Implementation:Togethercomputer Together python Endpoints CLI
| Knowledge Sources | |
|---|---|
| Domains | CLI, Infrastructure |
| Last Updated | 2026-02-15 16:00 GMT |
Overview
Concrete CLI tool for managing dedicated inference endpoints from the command line provided by the Together Python SDK.
Description
The endpoints Click command group provides terminal commands for creating, listing, starting, stopping, updating, and deleting dedicated endpoints. It includes hardware listing with formatted table output, availability zone queries, and wait-for-ready functionality. Commands output endpoint IDs to stdout for scripting and status/progress to stderr.
Usage
Use these CLI commands when managing endpoints from a terminal or shell script rather than Python code. The CLI wraps the Endpoints resource API with user-friendly options and formatted output.
Code Reference
Source Location
- Repository: Together Python
- File: src/together/cli/api/endpoints.py
- Lines: 1-552
Signature
# CLI Commands
together endpoints create --model MODEL --gpu GPU_TYPE [--gpu-count N] [--min-replicas N] [--max-replicas N] [--display-name NAME] [--wait/--no-wait]

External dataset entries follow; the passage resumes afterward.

DFT (PBEsol) gives Sr2ScTaO6 [P4/mmm] (+1% strain applied along the [001] axis) an energy relative to the unstrained cell of 1.000 meV/atom and a uniaxial stress, positive in tension of 2.715 GPa.
r2SCAN meta-GGA predicts that TaAg8 [I4/mmm] has a theoretical band gap of 0.00 eV.
r2SCAN meta-GGA gives double perovskite La2ZnIrO6 (under 7.5 GPa pressure) (remark: doubtful: the gap is so narrow that the bands may be crossed or inverted) a theoretical band gap of 0.07 eV.
r2SCAN meta-GGA predicts that ordered Zn0.2Hg0.8Se0.4Te0.6 [I-4m2] (-0.5% (001) biaxial strain) has a lattice constant a of 4.455 Å, a lattice constant c of 31.89 Å, a density of 7.392 g/cm³, a mean distance to the nearest neighbour of 2.701 Å, a shortest distance from Se to its first shell of neighbours of 2.700 Å and a longest distance from Se to its first shell of neighbours of 2.702 Å.
HSE06 hybrid DFT predicts that Ca2CdSb2 [Cmc21] has a volume of 30.1 Å³ per atom. Experimentally, Ca2CdSb2 (Pnma) has a volume of 29.25 Å³/atom (120 K, diffraction).
r2SCAN meta-GGA gives ordered Hg0.4Mg0.6S0.2Se0.8 [R3m] (+2.4% strain applied along the [0001] axis) a volume of 27.1 Å³ per atom.
DFT (PBEsol) gives Mg4IrPtAl2 [P-6m2] (+2% (0001) biaxial strain) a density of states within about 0.2 eV of the Fermi level of 0.502 states/eV per atom and a mean in-plane stress, positive in tension of 3.943 GPa.
r2SCAN meta-GGA predicts that SrHfSe3 [Amm2] (remark: doubtful) has a hole mass (harmonic mean over directions) of 0.617 m_e.
r2SCAN+D3(BJ) gives C26H8Br2F14N2O4 [P-1] a lattice constant a of 5.267 Å, a density of 2.191 g/cm³ and a mean distance to the nearest neighbour of 1.288 Å.
r2SCAN meta-GGA gives Mg6Rh2Pt [P-3m1] (-1% (0001) biaxial strain) a strain normal to the (0001) plane of 0.645 %.
MACE-MPA-0 (machine-learned potential) gives TiNb6Pb [Amm2] an energy of formation of 0.01 eV per atom.
HSE06 hybrid DFT predicts that Cs2HgPo2 [C2/m] has a theoretical band gap of 1.45 eV.
rev-vdW-DF2 gives ZrTi3Se8 [R-3m] a theoretical band gap of 0.00 eV.
EAM (force field) gives Co3PtNi2 [P3m1] a volume of 11.7 Å³ per atom.
GFN1-xTB (tight binding) predicts that hexagonal close-packed Ru has a volume of 14.1 Å³ per atom. As measured, it has a volume of 13.57 Å³/atom (diffraction).
EV93 gives RbGaBr6 [P1] a mean electronic relative permittivity of 2.906 and a long-wavelength refractive index (mean over directions) of 1.705.
DFT-LDA gives MnRuRhGe [F-43m] a density of states within about 0.2 eV of the Fermi level of 0.584 states/eV per atom, a mean Fermi velocity of 2.194 10⁵ m/s, a spin polarisation near the Fermi level of 95.61 %, a shear modulus (Hill average) of 99.54 GPa, a Young's modulus (Hill average) of 264.3 GPa and an elastic constant C11 of 349.6 GPa.
rVV10 predicts that Pb7SiC4 [P3m1] (under 4 GPa pressure) has a density of states within about 0.4 eV of the Fermi level of 0.349 states/eV per atom.
PET-OMat-S (machine-learned potential) gives TiTa15 [Pm-3m] a lowest optical phonon at the zone centre (negative if imaginary) of 71.86 cm⁻¹.
PET-MAD-S 1.6 (machine-learned potential) predicts that TiAg3 [P4/nmm] has a lowest optical phonon at the zone centre (negative if imaginary) of 50.40 cm⁻¹.
DFT-LDA predicts that BS [P63mc] (remark: doubtful) has a mean Fermi velocity of 7.358 10⁵ m/s.
DFT (PBEsol) predicts that In3Ga3Al4P6As4 [Cm] (on the lattice of In3Ga3Al4P6Sb4) has a mean electron mass of 0.04 electron masses.
rev-vdW-DF2 predicts that ZrSn2Se3S3 [R3] (remark: doubtful: the gap is so narrow that the bands may be inverted) has a hole mass (harmonic mean over directions) of 0.528 m_e.
r2SCAN meta-GGA predicts that LiBi2NbSe6 [C2/m] has a hole mass (harmonic mean over directions) of 0.387 m_e.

together endpoints get ENDPOINT_ID [--json]
together endpoints list [--type dedicated|serverless] [--mine] [--json]
together endpoints start ENDPOINT_ID [--wait/--no-wait]
together endpoints stop ENDPOINT_ID [--wait/--no-wait]
together endpoints update ENDPOINT_ID [--min-replicas N] [--max-replicas N] [--display-name NAME] [--inactive-timeout N]
together endpoints delete ENDPOINT_ID
together endpoints hardware [--model MODEL] [--json] [--available]
together endpoints availability-zones [--json]
Import
# Invoked via CLI entry point
together endpoints <subcommand>
I/O Contract
Inputs
| Name | Type | Required | Description |
|---|---|---|---|
| --model | str | Yes (create) | Model to deploy (e.g., meta-llama/Llama-4-Scout-17B-16E-Instruct) |
| --gpu | Choice | Yes (create) | GPU type: b200, h200, h100, a100, l40, l40s, rtx-6000 |
| --gpu-count | int | No | Number of GPUs per replica (default: 1) |
| ENDPOINT_ID | str | Yes (get/start/stop/delete/update) | Endpoint identifier |
| --wait/--no-wait | bool | No | Wait for state transition to complete (default: wait) |
Outputs
| Name | Type | Description |
|---|---|---|
| stdout | str | Endpoint ID (for scripting) or formatted table/JSON |
| stderr | str | Status messages and progress indicators |
Usage Examples
Create and Manage Endpoints via CLI
# Create a dedicated endpoint
ENDPOINT_ID=$(together endpoints create --model meta-llama/Llama-4-Scout-17B-16E-Instruct --gpu h100 --gpu-count 1)
# List your endpoints
together endpoints list --type dedicated --mine
# Check endpoint details
together endpoints get $ENDPOINT_ID --json
# Stop the endpoint
together endpoints stop $ENDPOINT_ID
# List available hardware for a model
together endpoints hardware --model meta-llama/Llama-4-Scout-17B-16E-Instruct --available
# List availability zones
together endpoints availability-zones